Design systems, why?
"A design system isn’t just a set of reusable components, it’s a shared language between design and engineering.”
— Nielsen Norman Group, “Design Systems 101”
The start of the journey
When I joined UniHomes, design cohesion and consistency always took a back seat. Buttons came in six different border radii, and colours were inconsistent across pages. Over the years, engineers had built the same component repeatedly, each time with various classes and subtle styling differences.
What started as a simple UI cleanup evolved into something far more foundational, a bespoke design system that helped unify our design language, accelerate development, and scale our product ecosystem.




Understanding the problem
The first audit
I knew the website was bad, and the design was only the tip of the iceberg on a litany of problems that users faced when trying to accomplish their goals. To build and improve the process, I needed to understand the current state of the design systems in place. It turns out there was nothing consistent.
In my early projects, the back-and-forth between me and engineering was mind-blowing, clearly impacting development velocity.
12
Different shades of orange including random gradients across Figma handover files
4
Different fonts used for the same header variation, including a third party design system
0
Documentation. Nothing for handover, no guidelines for development, no systems at all
"Design debt is like technical debt: the longer you ignore it, the more expensive it becomes.”
— Nielsen Norman Group
The strategy
How do you solve such an engrained issue?
Our business needed more than visual consistency, we needed a scalable design foundation that could support multiple brands and future platforms.
I partnered with engineering and product leadership to define three clear goals:
Unify
Create a single source of truth for components and design across our ecosystem for development and future design teams.
Accelerate
Aim to reduce handover friction between Product and Engineering. There should be no questions about components.
Scale
Empower scalability. The Design System should be a living, evolving creature, built in a way that accommodates this.
"Our Design System's main goal is to help accelerate and unify project delivery"
— Internal comms
Build it
Stage one: The basics
Colour, typography, buttons.
In my opinion everything stems from these four key elements. You use them to build a look and feel of a brand or business function. Border radii on buttons for example could influence how form or text fields look. Typography and colour influence calls to action, layouts, forms, even promotions.


Stage two: Slightly expand the library
Inputs, forms, galleries, headers/footers, anything that would be common on a majority of pages throughout the system.




Stage three: Maintenance
To ensure parity between design and code, I collaborated closely with engineering in order to bring our dream of minimal handover to a reality.
Annotate
Adding a system of annotations to designs for edge cases or animations to avoid confusion.
Observe
I sat in refinement and planning sessions to see the design handover process in action and tweak accordingly.
Review
In retrospectives the design system was often raised in order to catch ad-hoc feedback.

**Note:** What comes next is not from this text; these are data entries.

Calculated properties

At the PBEsol+D3(BJ) level, a (110)-oriented surface of zinc-blende InP (16.6 Å film) shows a conduction band minimum below the vacuum level of 4.2 eV. When it is measured, the electron affinity is 4.38 eV (single crystal, (110) face, photoelectric threshold minus gap).
According to GGA-PBEsol, a (100)-oriented surface of CoNiSi$_2$ [Pmn2$_1$] (6.3 Å film) has a surface energy of 2.3 J m-2.
According to LDA, HfSnSiGeO$_8$ [Cmm2] (remark: doubtful: it includes the strain energy of another functional's geometry) has a mixing enthalpy with respect to Cmmm Sn$_2$SiGeO$_8$ and Cmmm Hf$_2$SiGeO$_8$ of 11.12 meV atom⁻¹.
At the mBJ level, N substituting for O (site 3 of 3) in Sr2CaTeO6 [P21/c] (8.33% N) (remark: doubtful) shows a computed widest gap in the density of states around E$_F$ of 3.455 eV. Experiment gives undoped Sr2CaTeO6 (monoclinic double perovskite, P21/c) a band gap of 3.75 eV (ceramic, UV-vis diffuse reflectance).
At the LDA level, a two-dimensional crystal of SnSSe [C2/m] (3 layers) shows a computed band gap of 0.8 eV. In the lab, SnSSe (alloy, P-3m1) shows a band gap of 1.59 eV (nanostructure, diffuse reflectance).
At the HSE06 level, HfTiSn$_2$O$_8$ [P3m1] shows a computed band gap of 5.4 eV.
At the LDA level, a (11$\bar{2}$0)-oriented surface of GaAlNP [P3m1] (3.5 Å film) shows a computed direct band gap of 2.419 eV.
At the rev-vdW-DF2 level, YNi$_2$B$_2$C [I4/mmm] shows a density of electronic states g(E) within roughly 0.4 eV on either side of the Fermi level of 0.391 states/eV per atom.
According to rVV10, a neutral vacancy (site 2 of 2) in graphite (C) [P6$_3$/mmc] (48-atom cell, from the pure elements) (remark: doubtful) has a defect formation energy of 7.9 eV.
According to GGA-PBE, α-MgH$_2$ [P4$_2$/mnm] has a computed direct band gap of 4.573 eV.
According to LDA, Na$_2$Au [I4/mcm] has a density of electronic states g(E) within roughly 0.2 eV on either side of the Fermi level of 0.288 states/eV per atom.
At the r²SCAN level, PdNiGeSi [Pmn21] (remark: doubtful: it includes the strain energy of another functional's geometry) shows a ΔH$_f$ of -0.4 eV atom⁻¹.
According to GGA-PBE, K$_5$AuSb$_2$ [R$\bar{3}$m] has a ΔH$_f$ of -0.5 eV atom⁻¹.
At the GGA-PBE level, a neutral N vacancy (3-fold site) in Al2InN3 [Cmc21] (48-atom cell) shows a computed widest gap in the density of states around E$_F$ of 2.188 eV and a computed E$_{LUMO}$ − E$_{HOMO}$ of 0.000 eV.
According to GGA-PBE, corundum-type V$_2$O$_3$ has a magnetization M of 0.5 μ_B/atom.
At the GGA-PBEsol level, D03 Fe$_3$Al (remark: doubtful: the average over energy may be far from the value at the Fermi level itself, and can even change the other way) shows a density of electronic states g(E) within roughly 0.4 eV on either side of the Fermi level of 1.044 states/eV per atom and a spin polarization near the Fermi level of -20.39 %.
At the revPBE level, a (001)-oriented surface of rock-salt ZrN (4.6 Å film) shows a work function φ of 2.4 eV. Experiment gives ZrN (Fm-3m) a work function of 3.9 eV.
At the r²SCAN level, a two-dimensional crystal of TiSn$_2$S$_6$ [C2/m] (2 layers) shows a conduction band minimum below the vacuum level of 5.9 eV.
According to SevenNet-0 (machine-learned potential), a (001)-oriented surface of W$_2$MoSi$_6$ [Fmmm] (13.6 Å film) has a surface energy of 1.3 J m-2.
According to SCAN, substitutional As on the S site (next to 3 Cd and 1 Mg) in ordered Mg$_{0.5}$Cd$_{0.5}$S [P3m1] (1 in 18) has a computed widest gap in the density of states around E$_F$ of 1.633 eV and a computed E$_{LUMO}$ − E$_{HOMO}$ of 0.000 eV.
According to GGA-PBE, a (100)-oriented surface of petříčekite (CuSe$_2$) (12.5 Å film) has a density of electronic states g(E) within roughly 0.2 eV on either side of the Fermi level of 0.461 states/eV per atom.
According to GGA-PBE, Ga$_7$Te$_{10}$ [R32] has a lattice constant a of 14.71 Å and a unit-cell edge length c of 18.16 Å. Experiment gives it a = 14.323, c = 17.855 Å (diffraction).
At the GGA-PBEsol level, a neutral Ge monovacancy (site 1 of 5) in ordered Sn$_{0.5}$Ge$_{2.5}$N$_4$ [Pm] (28-atom cell) (remark: doubtful) shows a maximum site-projected spin moment of 0.675 μB.
According to RPBE, a (001)-oriented surface of rock-salt PbTe (9.8 Å film) (remark: doubtful: it includes the strain energy of another functional's geometry) has a surface energy of 0.1 J m-2.
According to r²SCAN, neutral H at an interstitial site in NiIn$_2$ [Fm$\bar{3}$m] (24-atom cell, Ni-rich) has a defect formation energy of 0.4 eV.
According to GGA-PBEsol, substitutional Ga on the Si site in stannite Cu$_2$HgSiTe$_4$ [I$\bar{4}$2m] (1 in 4) has a substitution energy E$_{sub}$ of -0.6 eV.
According to RPBE, a (001)-oriented surface of rock-salt TiN (8.5 Å film) has a work function φ of 2.6 eV. In the lab, TiN (Fm-3m) shows a work function of 3.74 eV (approximate value).
At the r2SCAN+rVV10 level, TaNb$_4$VN$_6$ [Amm2] shows a density of electronic states g(E) within roughly 0.4 eV on either side of the Fermi level of 0.204 states/eV per atom.
According to HSE06@PBE, a two-dimensional crystal of ordered WS$_{1.5}$Se$_{0.5}$ [Cm] (3 layers) (remark: doubtful) has an IP of 5.7 eV.
At the PBE+D3 level, a sheet of δ-GaSe [P63mc] (2 layers) shows an IP of 5.4 eV. In experiments on GaSe (phase not stated), the ionisation energy is 5.4 eV.
At the HSE06@PBE level, a (010)-oriented surface of HfSn$_3$O$_8$ [Cmmm] (10.3 Å film) shows an IP of 8.5 eV.
At the GGA-PBE level, substitutional In on the Si site in zinc-blende Si$_{0.5}$Ge$_{0.5}$ (1 in 27) (remark: doubtful) shows a total spin moment m$_s$ of the cell of 0.141 μB and a maximum site-projected spin moment of 0.006 μB.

Building a Bespoke Design System
From Chaos to Cohesion
UniHomes
Product Design
Prop-tech

The results
Reduction
In meeting length for design discussion
From hours of back and forth to the occasional five minute chat
100%
New screens using the system
All handovers used the new system
System parity
It was rare to see components online and not in the system
Eventually this led to components being re-used site wide
Clarity, not control
A truly collaborative approach
A well-crafted system gives teams the confidence to move fast without breaking design integrity.